The American Civil Liberties Union, already anathema to many, will make few new friends with a lawsuit that it filed Tuesday in Pulaski County Circuit Court, but it should give the state’s most desperate children the chance for a better life.
On behalf of 29 children, parents and prospective parents, including a Cabot couple, the suit seeks to strike down Initiated Act 1, which Arkansas voters adopted in the general election. The law, which takes effect in mid-January, bans any unmarried person who lives with a partner from adopting a child or serving as a foster parent.
The authors of the act, who every two years come up with fresh legislation to punish gays and lesbians and in this case other unmarried couples, count on popular revulsion of homosexuality, and it works. But the victims in this instance are not homosexuals or unmarried couples but children — the most vulnerable ones in Arkansas, those who lose their parents or are abandoned, abused or neglected by them. Parents who want their children to be reared by an unmarried relative if they die are now denied that option.

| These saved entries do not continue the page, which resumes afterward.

DFT results

Crystal	Space group	System	Theory	Remark	Electron band mass [m0]	observed
low-temperature Li3AsO4	-	+2.4% axial strain along [001] at fixed cross-section	optB88-vdW	-	0.62	-
InGa2AlAs4	Cm	+1.5% uniaxial strain along [001], other dimensions held	DFT (LDA)	-	0.03	-
ScLuO3	P2_1/m	-	DFT-r2SCAN	-	1.23	-
SnGeHf2O6	-	nanosheet, +0.5% equibiaxial in-plane strain	SCAN	-	1.16	-
CsKSnCl6	F-43m	-2.4% axial strain along [001] at fixed cross-section	rev-vdW-DF2	-	0.44	-
MgZn2O3	Cmc21	+4.5% shear strain between [010] and [100]	LDA+U	-	0.27	-
α-SnS	Pnma	+1% [001] uniaxial strain	rev-vdW-DF2	-	0.21	unstrained SnS (Pnma): electron mass 0.45 m_e (density-of-states, approximate)
NaLiNb2O6	R3	+3% uniaxial strain along [0001]	WC	doubtful: the result may have an error that comes from the set-up or the analysis	1.59	-
Bi2S3	-	sheet	DFT-PBE	-	0.15	-
LiLu4ScS8	F-43m	same cell size and shape as LiLu4AlS8	DFT-PBEsol	-	0.48	-
Mg2GeSiN4	Pc	+1.5% [010] uniaxial strain	revPBE+D3	-	0.29	-
NaLaHf2S6	Amm2	-	DFT-PBE	-	0.39	-
WMoSeSTe2	P3m1	-	DFT (LDA)	doubtful	0.54	-
WMoSe4	-	sheet	SCAN	-	0.43	-
Ba3CdP2O	P4/mmm	same cell size and shape as Ba3ZnP2O	PBEsol+U	doubtful	0.51	-
MgZnSiO4	I2_12_12_1	under +3% shear between [010] and [100]	DFT-PBEsol	-	0.37	-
DFT results

We ran DFT (r2SCAN) on the Y-Pt-In compound YPt4In4 [P6_3/mmc] and found that its formation energy is -0.83 eV/atom.

We ran DFT (r2SCAN) on ZrTiC (zirconium titanium carbide) [R3m] and found that its formation energy is -0.69 eV/atom.

We ran hybrid DFT (HSE06) on Ag2CdSnSeS3 [Cm] and found that its formation energy is -0.45 eV/atom.

When ErAuPb [F-43m] is calculated with DFT (r2SCAN), the formation energy is -0.81 eV/atom.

The state Division of Children and Family Services, a part of the Department of Human Services, is already overwhelmed by children they cannot place in good homes. The scandalous abuse of children crammed into foster homes willing to take them for the money made headlines throughout the year. Now, the options for these children grow even smaller.
Courts have held that similar bans in other states violated federal and state constitutional guarantees of due process and the equal protection of the laws. For the sake of the children, Act 1 will meet the same fate.